Turkish cinema world becoming family-run affair
TV actor Levent Kırca helped his son Oğulcan Kırca start out in directing not by granting him jobs as a director, but seeing that his son was involved with some of the behind-the-scenes work.
Throughout the filming of “Ejder Kapanı,” director Uğur Yücel, also known for his works “Yazı Tura” and “Hayatımın Kadınsın,” was accompanied by his son, Can Yücel, a cinema student from Bilgi University who assisted his father in this latest work.
Another example of this is the film “Son İstasyon,” starring Levent Kırca and directed by Kırca’s son, Oğulcan Kırca. Oğulcan Kırca took his first steps in the world of Turkish cinema with the 2001 film “Son,” which he assisted in directing. He later directed the TV series “Tek Celse” and “Olacak O Kadar.” Levent Kırca played the lead role in all of these projects.
But this family business trend is not limited to father-son cooperation. When it comes to Turkey’s record-breaking Recep İvedik film series, Togan Gökbakar, the brother of the film’s star, Şahan Gökbakar, sat in the director’s seat. Though he first made his name as a director with some short films, Togan Gökbakar always showed an interest in working with his older brother. And in fact, the wildly popular Recep İvedik film series has made Togan just as famous as his brother.
‘No one wastes money on Can’
Both Uğur Yücel and Derya Alabora Yücel expect much from their son, Can. Alabora, however, does note that Uğur Yücel has made no attempt to turn over any of his fame to their son. Noting that cooperation between relatives or friends does not really work in the art world, Alabora says: “Can works as an assistant alongside his father. To be a director requires film experience and an aesthetic perspective. After all, no one is going to squander their millions on a Can who has been made a director by his mother and father. We believe in his talent.” As for Uğur Yücel, he was able to experience the comfort of knowing that while he was in front of the camera, his son Can was sitting in the director’s chair.
Theater and TV actor Levent Kırca helped his son start out in directing not by granting him jobs as a director, but seeing that his son, Oğulcan, was involved with some of the behind-the-scenes work, such as decoration, drawing curtains and even carrying pictures. Oğulcan Kırca insists people should drop their preconceived notions about these sorts of arrangements, noting, “When fathers and their sons, or other close relatives, work together, I believe it’s an advantage, in that it takes them less time to understand each other.”

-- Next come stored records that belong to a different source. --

Output of a DFT surrogate for known or invented materials:

When the Au1 Ca1 Ga1 Mg6 Rh1(011) surface in Pma2 is calculated with ML-r²SCAN, the WF is 3.25 eV.

We ran ML-r²SCAN on the Mg2 Sn1 Y2(011) surface in Immm and found that its WF is 3.35 eV.

When the Ag2 Ca1(061) surface in Cmmm is calculated with ML-PBEsol, the WF is 3.26 eV.

When the N8 Ta3 Ti2 W2(10$\bar{1}$0) surface in P$\bar{6}$m2 is calculated with ML-r²SCAN, the WF is 4.49 eV.

We ran ML-r²SCAN on the (101) surface of CeRh2GeSi in I4mm and found that its WF is 3.47 eV.

When the (001) surface of HfAu4Zn in C2/m is calculated with ML-r²SCAN, the WF is 4.57 eV.

When the N4 Nb2 Ta1(100) surface in I4/mmm is calculated with ML-r²SCAN, the WF is 3.46 eV.

When the Mg1 Sc2 Si2(100) surface in P4/mbm is calculated with ML-r²SCAN, the WF is 3.96 eV.

When the Au1 Sr3(150) surface in Cmcm is calculated with ML-r²SCAN, the WF is 2.62 eV.

We ran ML-r²SCAN on the Al5 Co3 Sm4(001) surface in Amm2 and found that its WF is 2.99 eV.

We ran ML-r²SCAN on the Bi2 Hf5 Zr2(100) surface in C2/m and found that its WF is 3.66 eV.

We ran ML-r²SCAN on the Al2 Ga1 Pd1(10$\bar{1}$) surface in P2$_{1}$/m and found that its WF is 4.34 eV.

When the Ag2 Ga1 Y1(110) surface in Cmcm is calculated with ML-r²SCAN, the WF is 3.49 eV.

We ran ML-r²SCAN on the Mg1 Y3(112) surface in Immm and found that its WF is 3.42 eV.

We ran ML-r2SCAN+rVV10 on the As2 C1 Ta2(0001) surface in R$\bar{3}$m and found that its WF is 5.46 eV.

We ran ML-r²SCAN on the Co1 Pt2 Te4(110) surface in Fd$\bar{3}$m and found that its WF is 4.90 eV.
Predictions of a model fitted to DFT for materials that may not exist (not calculations)

Crystal & Symmetry & Case & Theory & Remark & Result \\
\hline
W(111) (Pm$\bar{3}$n) on top of MgCl$_2$(0001) (P$\bar{3}$m1) & - & - & ML-r2SCAN+rVV10 & this method failed a lab check & interface separation energy 0.40 J/m^2 \\
a-Ti$_{38}$Ge$_7$Si$_{13}$Sb$_{42}$ & - & - & ML-r2SCAN with HSE06's shift & a learned potential made the glass; this method failed a lab check & estimated optical band gap (Tauc) 1.75 eV \\
AgPt electrode on a-SiO$_2$ & - & - & ML-r2SCAN & a learned potential made the glass; this method failed a lab check & EWF 4.09 eV \\
Ag$_3$Nb electrode on a-ZrO$_2$, with 7 interfacial O atoms per nm² & - & - & ML-r2SCAN & a learned potential made the glass & unrelaxed W$_{sep}$ 3.04 J/m^2 \\
Y$_2$C(10$\bar{1}$4) (R$\bar{3}$m) contact on CaSnO$_3$(100) (Pnma) & - & - & ML-r2SCAN+rVV10 with HSE06 band edges & this method failed a lab check & Φ$_{Bn}$ -0.19 eV \\
rhombohedral Ca$_5$O$_4$S & R$\bar{3}$m & (Ca_S + S_Ca) defect complex, charge: 0 & ML-r2SCAN & - & E$_f$ (close antisite pair) 9.78 eV \\
orthorhombic ThLiCsTe$_3$ & Cmcm & - & ML-r2SCAN+rVV10 & - & estimated energy band gap 1.97 eV \\
Ti$_3$Al(10$\bar{1}$0) (P6$_3$/mmc) on top of TlBiS$_2$(10$\bar{1}$1) (R$\bar{3}$m) & - & - & ML-r2SCAN+rVV10 & this method failed a lab check & interface separation energy 2.84 J/m^2 \\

Crystal & Functional & Remark & Conduction band step from SrTiO$_{3}$ to CaSnO$_{3}$ [eV] \\
\hline
junction between SrTiO$_{3}$ and CaSnO$_{3}$ on a (001) Sr$_{0.5}$Pb$_{0.5}$TiO$_{3}$ substrate & an ML model of a dielectric-dependent hybrid+SOC & this method failed a lab check & 0.6 \\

# Surrogate-model predictions (not calculations)

ML-r2SCAN+rVV10 predicts that Si12H11N5O (P21, #4) has a volume of 13 Å³ per atom.
ML-r2SCAN gives Ca3Re4 (C2/m) a saturation magnetization of 0.02 T.
ML-r2SCAN predicts that ZrRu6Ta (P4/mmm, #123) has an elastic stiffness constant C44 of 165 GPa.
ML-r2SCAN+rVV10 with HSE06 band edges predicts that a film of InSe(0001) (P-6m2) on cubic ZnGa2O4(110) has a ΔEc (film relative to the substrate) of -0.7 eV.
ML-r2SCAN+rVV10 predicts that UIClF (R3m, #160) has an electron effective mass along the c axis of 4 mₑ.
ML-r2SCAN shifted to the HSE06 gap predicts that Ca3SrTa2O9 (P-3m1, #164) has an optical anisotropy Δn (589 nm) of 0.03.
ML-r2SCAN+rVV10 gives rock-salt NbN(100) on top of monoclinic Zn2V2O7(021), lattice match 3 an interface dipole barrier of -2.5 eV.
ML-r2SCAN gives CrZr3(PO4)6 (R3, #146) a predicted V(∂Eg^dir/∂V) of -1.8 eV.
ML-r2SCAN predicts that Mn2GeF6 (P-1, #2) has a centre of the most intense infrared absorption band of 316 1/cm.
ML-r2SCAN+rVV10 predicts that Pd2IrS6 (C2/m, #12) has an interband imaginary permittivity ε″ at 0.75 eV of 16.
ML-r2SCAN+rVV10 gives GeBi3 (P-1, #2) an absorptance averaged over the solar spectrum in the opaque limit of 34 %.
ML-r2SCAN predicts that Lu3Ca5 (I4/mmm, #139) has a minimum unscreened ħω_p over polarizations of 1.7 eV.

α-(UO₂)₂(C₂O₄)(OH)₂·2H₂O
functional: ML-r2SCAN+rVV10
mean electron mass: 28 m_e

AsPS3 (space group P-1)
functional: ML-r2SCAN+rVV10
mean electron mass: 1.12 m_e

SrN₂I₂ (space group C2/c, monoclinic)
functional: ML-r2SCAN+rVV10, without spin-orbit coupling, over all directions
mean electron mass: 1.02 m_e

CaMgHf₂O₆ (space group C2/c, monoclinic)
functional: ML-HSE06 with spin-orbit coupling where it matters, over all directions
mean electron mass: 1.11 m_e

C₁₇H₁₃BF₄N₂O₃ (space group P1̄, triclinic)
functional: ML-r2SCAN+rVV10
mean electron mass: 6.9 m_e

AgZnRhF₆ (space group P4₂nm, tetragonal)
functional: ML-r²SCAN
mean electron mass: 3.2 m_e

BaBiAuS3 (space group P21/m)
functional: ML-r2SCAN+rVV10
mean electron mass: 0.40 m_e

ZrS₂I₂ (space group P1̄, triclinic)
functional: ML-r2SCAN+rVV10
mean electron mass: 3.2 m_e

Zr₂SiN₄ (space group Fddd, orthorhombic)
functional: ML-r²SCAN
mean electron mass: 0.53 m_e

Ca₂F₅ (space group P1̄, triclinic)
functional: ML-r²SCAN
mean electron mass: 14.1 m_e

Rb₂FeF₄ (space group I4/mmm, tetragonal)
functional: ML-r2SCAN+U
mean electron mass: 0.53 m_e

AgMn₂InSe₄ (space group I4̄2m, tetragonal)
functional: ML-r2SCAN+rVV10
mean electron mass: 0.211 m_e

Zn(ClO₄)₂·2H₂O (space group C2/m, monoclinic)
functional: ML-r2SCAN+rVV10
mean electron mass: 0.59 m_e

Cs₂ZnCdAs₂ (space group P4̄m2, tetragonal)
functional: ML-r2SCAN+rVV10
mean electron mass: 0.149 m_e

Ge₇H₁₁MnN₂O₄P (space group P2₁, monoclinic)
functional: ML-r2SCAN+rVV10
mean electron mass: 1.68 m_e

CsRb(SH)₂ (space group P2₁/c, monoclinic)
functional: ML-r²SCAN
mean electron mass: 0.42 m_e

A fitted model's guesses for possibly hypothetical materials (not simulated directly).

LiYAs2O7 (C2, no. 5) | ML-DFT (r2SCAN) | crystallographic density Dx: 4.1 g/cm^3
Mo4RhZr6B4 (Immm, no. 71) | ML-DFT (r2SCAN) | crystallographic density Dx: 7.8 g/cm^3
InRhI6 (C2, no. 5) | ML-r2SCAN+rVV10 | crystallographic density Dx: 5.6 g/cm^3
ZnAg (Pnma) | ML-DFT (r2SCAN) | crystallographic density Dx: 9 g/cm^3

Values estimated by a neural network for known or invented materials (not simulated directly).

Formula	Symmetry	Method	Absorption of a small sphere in water (400 to 700 nm) [μm²/μm³]
Mg2Co3Pd15	P3m1	ML-r2SCAN	16
Mg-Ni-Zn compound MgNi3Zn2	Cmmm	ML-r2SCAN	24
Mg-Pd-Cu-Fe compound MgPdCuFe	F-43m	ML-r2SCAN	22
Cu5Y2	C2/c	ML-r2SCAN	23
Ba2Au2SbP	P-6m2	ML-r2SCAN+rVV10	14
Ca-Y-Ag compound CaY2Ag	I4/mmm	ML-r2SCAN	31
Zr-Cu-Nb compound Zr2CuNb	Pmma	ML-r2SCAN	14
indium bismuth antimonide In4Bi3Sb	P-43m	ML-r2SCAN+rVV10	11
ScMn3Ga2	P4/mmm	ML-r2SCAN	18
ZnCdGaRh	F-43m	ML-r2SCAN	16
La-Pu-Mg-In compound La4PuMg31In4	Cmc2_1	ML-r2SCAN	14
MgNiGa3	P21/m	ML-r2SCAN	11
La-Cu-Au compound La5Cu2Au5	C2/m	ML-r2SCAN	30
Sr-Mg-Cu-Pd compound Sr7Mg4Cu6Pd4	Cmc2_1	ML-r2SCAN	32
La4AgAu3	Pmm2	ML-r2SCAN	32
barium strontium antimonide BaSr2Sb6	Cmce	ML-r2SCAN+rVV10	17
Co-Rh-Ir compound CoRhIr2	P4/mmm	ML-r2SCAN	7.2
Ca-Au-Mg compound CaAu6Mg6	Immm	ML-r2SCAN	20
platinum tin antimonide Pt5SnSb	P4/mmm	ML-r2SCAN	13
Pd-Mg-V compound Pd3MgV3	Cmcm	ML-r2SCAN	13
zirconium vanadium zinc nitride ZrV2ZnN	P4/mmm	ML-r2SCAN	13
platinum tantalum germanide Pt2Ta2Ge3	P6/mmm	ML-r2SCAN	12
Sr-Ni-Pd-Ga compound Sr2NiPd3Ga4	P-4m2	ML-r2SCAN	30
Bi18Mg2YYbSr2	F-43m	ML-r2SCAN+rVV10	14
lanthanum vanadium silicide La2V3Si5	I4_1md	ML-r2SCAN	13
Ca4Zn2In6GePd2	C2/m	ML-r2SCAN	17
Y4CRhS2	P2/m	ML-r2SCAN	16
Sr-Lu-Au compound Sr2Lu6Au3	P-62m	ML-r2SCAN	28
scandium zirconium antimonide Sc3ZrSb2	P-4m2	ML-r2SCAN	16
Ni-Pt-Ga compound Ni3Pt4Ga4	R32	ML-r2SCAN	17
Hf-Ga-Co-Cu compound Hf2Ga15Co7Cu21	C2/m	ML-r2SCAN	15
Hf-Ir-Cu compound Hf3IrCu2	P-3m1	ML-r2SCAN	21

Approximate values from a learned model

ML-r²SCAN run on K3Hf2MoAs3 [No. 176] (remark: without LO-TO splitting) finished: ω_max(Γ) = 267 cm⁻¹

Learned estimates of DFT results for possibly hypothetical materials

formula  theory  remark  work of separation W_sep without relaxation [J m⁻²]
TiIr on amorphous SiO2  ML-DFT-r2SCAN  a learned potential made the glass  2.08
Cd3Zr on amorphous HfO2  ML-DFT-r2SCAN  a learned potential made the glass  1.34
Hf₃Y/amorphous HfSiO₄ interface  ML-DFT-r2SCAN  a learned potential made the glass  2.85
Zr₃Nb/amorphous ZrO₂ interface  ML-DFT-r2SCAN  a learned potential made the glass  4.14
SnV/amorphous HfO₂ interface  ML-DFT-r2SCAN  a learned potential made the glass  0.70
largely disordered Al₃Ir/amorphous Al₂O₃ interface  ML-DFT-r2SCAN  a learned potential made the glass  2.31
WCu on amorphous Al2O3 with 2 O/nm² between them  ML-DFT-r2SCAN  a learned potential made the glass  1.92
Nb3Pd on amorphous SiO2  ML-DFT-r2SCAN  a learned potential made the glass  1.47
largely disordered Be₃Ni/amorphous SiO₂ interface  ML-DFT-r2SCAN  a learned potential made the glass  2.19
crystalline Pd₃Cu/amorphous HfO₂ interface, with 4.5 O/nm² at the interface  ML-DFT-r2SCAN  a learned potential made the glass  2.04
largely disordered Ni₃Sr/amorphous SiO₂ interface  ML-DFT-r2SCAN  a learned potential made the glass  2.34
crystalline Sc on amorphous ZrO2  ML-DFT-r2SCAN  a learned potential made the glass  5.22
Zr₃Cu/amorphous SiO₂ interface  ML-DFT-r2SCAN  a learned potential made the glass  2.68
BaLa/amorphous HfO₂ interface, with 2 O/nm² at the interface  ML-DFT-r2SCAN  a learned potential made the glass  2.90
TiFe on amorphous HfO2  ML-DFT-r2SCAN  a learned potential made the glass  3.56
TcNi/amorphous ZrO₂ interface  ML-DFT-r2SCAN  a learned potential made the glass  2.28
BeTi on amorphous HfO2  ML-DFT-r2SCAN  a learned potential made the glass  3.90
Au₃Y/amorphous SiO₂ interface  ML-DFT-r2SCAN  a learned potential made the glass  0.90
Zr₃Ag/amorphous HfO₂ interface  ML-DFT-r2SCAN  a learned potential made the glass  3.06
crystalline MoTaZn2 on amorphous ZrO2  ML-DFT-r2SCAN  a learned potential made the glass  2.51
NbIr/amorphous ZrO₂ interface  ML-DFT-r2SCAN  a learned potential made the glass  3.50
crystalline Be₃Zr/amorphous HfO₂ interface  ML-DFT-r2SCAN  a learned potential made the glass  3.51
V₃Lu/amorphous SiO₂ interface  ML-DFT-r2SCAN  a learned potential made the glass  2.70
largely disordered IrLu on amorphous ZrO2 with 2 O/nm² between them  ML-DFT-r2SCAN  a learned potential made the glass  4.92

Problems with directors turning over roles to relatives
Famed director Orhan Oğuz is someone who perceives in all this a trend wherein well-known directors are using their power and influence to boost members of their families. As Oğuz sees it, these sorts of relationships wind up damaging the quality of Turkish cinema. Oğuz insists only experience and hard work can make a good director and adds that the practice of giving one’s relatives roles in films, or allowing one’s relatives to work behind the camera, does not suit the world of Turkish cinema.
Screenwriter Ali Murat Güven is one person involved in the Turkish film world who sees directors wanting to work with their own family members as quite normal. Güven notes that this is a practice often seen in the West. “Both Francis Ford Coppola and Dario Argento had their daughters play roles in some of their films. I think there are really much more important problems waiting to be addressed in the Turkish cinema world. I do not choose to criticize those who work with their relatives.” As for cinema critic Mehmet Açar, he believes relatives cooperating on film sets ultimately helps boost the quality of the work. He asserts that directors need to work with the people and in a style that makes them most comfortable.